If you add #"HClO"_3# into #"Ca"("OH")_2# while mixing THOROUGHLY so that extra solid dissolves, then this problem may be more possible by Le Chatelier's principle (basic salts dissolve better in acidic solution), but if you add #"0.20 M"# #"Ca"("OH")_2# into #"HClO"_3#, that requires that the base FULLY dissolved first...
And so if you grab such a SATURATED solution, you only get #"0.011 M"#, and extra solid sinks to the bottom of the container you sourced it from.

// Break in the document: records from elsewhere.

Relaxed structures: KAgF3

Films of KAgF3 with (100) faces were cut to different thicknesses. Each has the bulk's composition, and bare surfaces. The in-plane lattice was held at the bulk's, and all atoms relaxed.

KAgF3 (Pnma), relaxed in r2SCAN+rVV10:
{"group": "Pnma", "cell": {"a": 6.097, "b": 8.509, "c": 5.991}, "sites": [["Ag", "4a", 0, 0, 0], ["F", "4c", 0.0097, 0.75, 0.9463], ["F", "8d", 0.206, 0.5289, 0.2824], ["K", "4c", 0.0359, 0.25, 0.5068]]}

The (100) surface of KAgF3 (Pnma), 6.2 Å film, relaxed in r2SCAN:
20
Lattice="8.5367 0 0 0 6.0286 0 0 0 18.5992" pbc="T T F"
F 0 1.823 6.793
F 4.268 1.823 6.793
Ag 0 0.041 7.725
Ag 4.268 0.041 7.725
F 2.134 0.011 7.801
F 6.403 0.011 7.801
K 2.134 2.872 7.871
K 6.403 2.872 7.871
F 0 4.296 8.722
F 4.268 4.296 8.722
F 0 1.282 9.877
F 4.268 1.282 9.877
K 2.134 5.886 10.728
K 6.403 5.886 10.728
F 2.134 3.025 10.798
F 6.403 3.025 10.799
Ag 0 3.055 10.874
Ag 4.268 3.055 10.874
F 0 4.837 11.806
F 4.268 4.837 11.806

The (100) surface of KAgF3 (Pnma), 6.2 Å film, relaxed in PBEsol:
20
Lattice="8.5219 0 0 0 6.0107 0 0 0 18.5992" pbc="T T F"
F -0.001 1.81 6.788
F 4.262 1.81 6.788
Ag 0 0.042 7.724
Ag 4.261 0.042 7.724
F 2.13 0.014 7.792
F 6.391 0.012 7.793
K 2.13 2.873 7.831
K 6.391 2.873 7.834
F 0.001 4.277 8.687
F 4.26 4.277 8.687
F -0.001 1.272 9.913
F 4.262 1.272 9.913
F 2.13 3.018 10.806
F 6.391 3.019 10.807
K 2.13 5.879 10.766
K 6.391 5.879 10.768
Ag 0 3.048 10.875
Ag 4.261 3.048 10.875
F 0.001 4.815 11.811
F 4.26 4.815 11.811

The (100) surface of KAgF3 (Pnma), 6.2 Å film, relaxed in r2SCAN+rVV10:
20
Lattice="8.5063 0 0 0 5.9907 0 0 0 18.5992" pbc="T T F"
F 0 1.823 6.801
F 4.253 1.823 6.801
Ag 0 0.04 7.728
Ag 4.253 0.04 7.728
F 2.127 0.007 7.811
F 6.38 0.007 7.811
K 2.127 2.849 7.9
K 6.38 2.849 7.9
F 0 4.267 8.741
F 4.253 4.267 8.741
F 0 1.272 9.858
F 4.253 1.272 9.858
K 2.127 5.844 10.699
K 6.38 5.844 10.699
F 2.127 3.003 10.789
F 6.38 3.003 10.789
Ag 0 3.035 10.871
Ag 4.253 3.035 10.871
F 0 4.818 11.799
F 4.253 4.818 11.799

The (100) surface of KAgF3 (Pnma), 9.2 Å film, relaxed in r2SCAN:
30
Lattice="8.5367 0 0 0 6.0286 0 0 0 21.6763" pbc="T T F"
F 4.273 1.723 6.76
F 8.532 1.723 6.76
Ag 4.272 5.975 7.706
Ag 8.533 5.975 7.706
K 2.134 2.794 7.832
F 6.403 5.921 7.754
F 2.134 5.963 7.808
K 6.403 2.764 7.892
F 0.007 4.219 8.741
F 4.261 4.219 8.741
F 4.333 1.243 9.768
F 8.472 1.243 9.768
K 2.134 0.017 10.778
Ag 0 3.014 10.838
F 2.134 2.953 10.797
Ag 4.268 3.014 10.838
F 6.403 3.075 10.879
K 6.403 6.011 10.899
F 0.065 4.785 11.908
F 4.203 4.785 11.908
F 4.276 1.809 12.936
F 8.529 1.809 12.936
K 6.403 3.234 13.845
K 2.134 3.265 13.784
F 2.134 0.107 13.922
F 6.403 0.066 13.868
Ag 0.004 0.054 13.97
Ag 4.264 0.054 13.97
F 0.005 4.305 14.917
F 4.263 4.305 14.917

The (100) surface of KAgF3 (Pnma), 9.2 Å film, relaxed in PBEsol:
30
Lattice="8.5219 0 0 0 6.0107 0 0 0 21.6763" pbc="T T F"
F 4.268 1.711 6.744
F 8.515 1.711 6.744
F 6.391 5.897 7.718
Ag 4.266 5.959 7.696
Ag 8.516 5.959 7.696
K 2.13 2.794 7.773
F 2.13 5.958 7.8
K 6.391 2.762 7.853
F 0.011 4.2 8.698
F 4.25 4.2 8.698
F 4.344 1.242 9.789
F 8.438 1.242 9.789
K 2.13 0.018 10.748
F 2.13 2.926 10.787
Ag 0 3.005 10.838
Ag 4.261 3.005 10.838
F 6.391 3.084 10.89
K 6.391 5.993 10.928
F 0.084 4.769 11.887
F 4.177 4.769 11.887
F 4.272 1.81 12.978
F 8.511 1.81 12.978
K 2.13 3.248 13.824
F 6.391 0.053 13.876
K 6.391 3.216 13.903
Ag 0.005 0.052 13.98
F 2.13 0.114 13.958
Ag 4.256 0.052 13.98
F 0.007 4.3 14.932
F 4.254 4.3 14.932

The (100) surface of KAgF3 (Pnma), 9.2 Å film, relaxed in r2SCAN+rVV10:
30
Lattice="8.5063 0 0 0 5.9907 0 0 0 21.6763" pbc="T T F"
F 4.257 1.724 6.79
F 8.502 1.724 6.79
Ag 4.256 5.933 7.73
Ag 8.504 5.933 7.73
F 2.127 5.915 7.838
F 6.38 5.882 7.799
K 6.38 2.743 7.931
K 2.127 2.768 7.882
F 0.005 4.187 8.779
F 4.248 4.187 8.779
F 4.304 1.225 9.771
F 8.456 1.225 9.771
K 2.127 0.018 10.797
F 2.127 2.947 10.807
Ag 0 2.995 10.838
Ag 4.253 2.995 10.838
F 6.38 3.044 10.869
K 6.38 5.973 10.88
F 0.051 4.766 11.905
F 4.202 4.766 11.905
F 4.259 1.804 12.898
F 8.501 1.804 12.898
K 2.127 3.247 13.745
F 6.38 0.076 13.838
K 6.38 3.222 13.794
Ag 0.003 0.057 13.946
F 2.127 0.108 13.877
Ag 4.25 0.057 13.946
F 0.004 4.267 14.887
F 4.249 4.267 14.887

The (100) surface of KAgF3 (Pnma), 12.3 Å film, relaxed in r2SCAN+rVV10:
40
Lattice="8.5063 0 0 0 5.9907 0 0 0 24.7534" pbc="T T F"
F 4.272 1.774 6.802
F 8.487 1.774 6.802
Ag 4.258 5.979 7.746
Ag 8.501 5.979 7.746
F 6.38 5.896 7.808
K 2.127 2.808 7.872
F 2.127 5.98 7.854
K 6.38 2.792 7.967
F 0.037 4.243 8.827
F 4.216 4.243 8.827
F 4.334 1.274 9.771
F 8.425 1.274 9.771
K 2.127 0.045 10.764
F 2.127 2.946 10.84
Ag 4.256 3.051 10.843
Ag 8.503 3.051 10.843
F 6.38 3.161 10.857
K 6.38 0.048 10.96
F 0.085 4.79 11.971
F 4.168 4.79 11.971
F 4.338 1.794 12.782
F 8.421 1.794 12.782
K 2.127 3.043 13.793
Ag 0.003 0.055 13.911
Ag 4.25 0.055 13.911
F 2.127 0.165 13.896
F 6.38 5.941 13.913
K 6.38 3.041 13.989
F 0.081 4.27 14.982
F 4.172 4.27 14.982
F 4.29 1.248 15.926
F 8.469 1.248 15.926
K 2.127 5.788 16.787
F 2.127 2.901 16.946
F 6.38 2.985 16.899
K 6.38 5.803 16.881
Ag 0.005 2.983 17.007
Ag 4.248 2.983 17.007
F 0.019 4.769 17.952
F 4.234 4.769 17.952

The #K_(sp)# of #"Ca"("OH")_2# is #5.5 xx 10^(-6)#, whose mass action expression is
#5.5 xx 10^(-6) = ["Ca"^(2+)]["OH"^(-)]^2 = s(2s)^2 = 4s^3#
So, the solubility #s# is:
#s = ((5.5xx10^(-6))/4)^(1//3) = "0.011 M"#
Thus, the maximum concentration you can have is #"0.011 M"#, and the rest is well, a SOLID. The reaction is:
#"Ca"("OH")_2(aq) + 2"HClO"_3(aq) -> 2"H"_2"O"(l) + "Ca"("ClO"_3)_2(aq)#
In that volume of #"HClO"_3# you have:
#"1 M" cdot "0.045 L" = "0.045 mols HClO"_3 = "0.045 mols H"^(+)#
which react with
#0.045 cancel("mols OH"^(-)) xx ("1 mol Ca"("OH")_2)/cancel("2 mols OH"^(-)) = "0.0225 mols Ca"("OH")_2#
Therefore, in #"0.011 M"# of it, you would need
#"1 L"/(0.011 cancel"mol") xx 0.0225 cancel"mols" = color(blue)(ul"2.05 L")#
It sounds absolutely absurd, but #"Ca"("OH")_2# is NOT that strong of a strong base...
And in this #"2.05 L"#, there would have been #"28.71 g"# of #"Ca"("OH")_2(s)# that did NOT dissolve, that then falls back into the bottom of the container you sourced it from.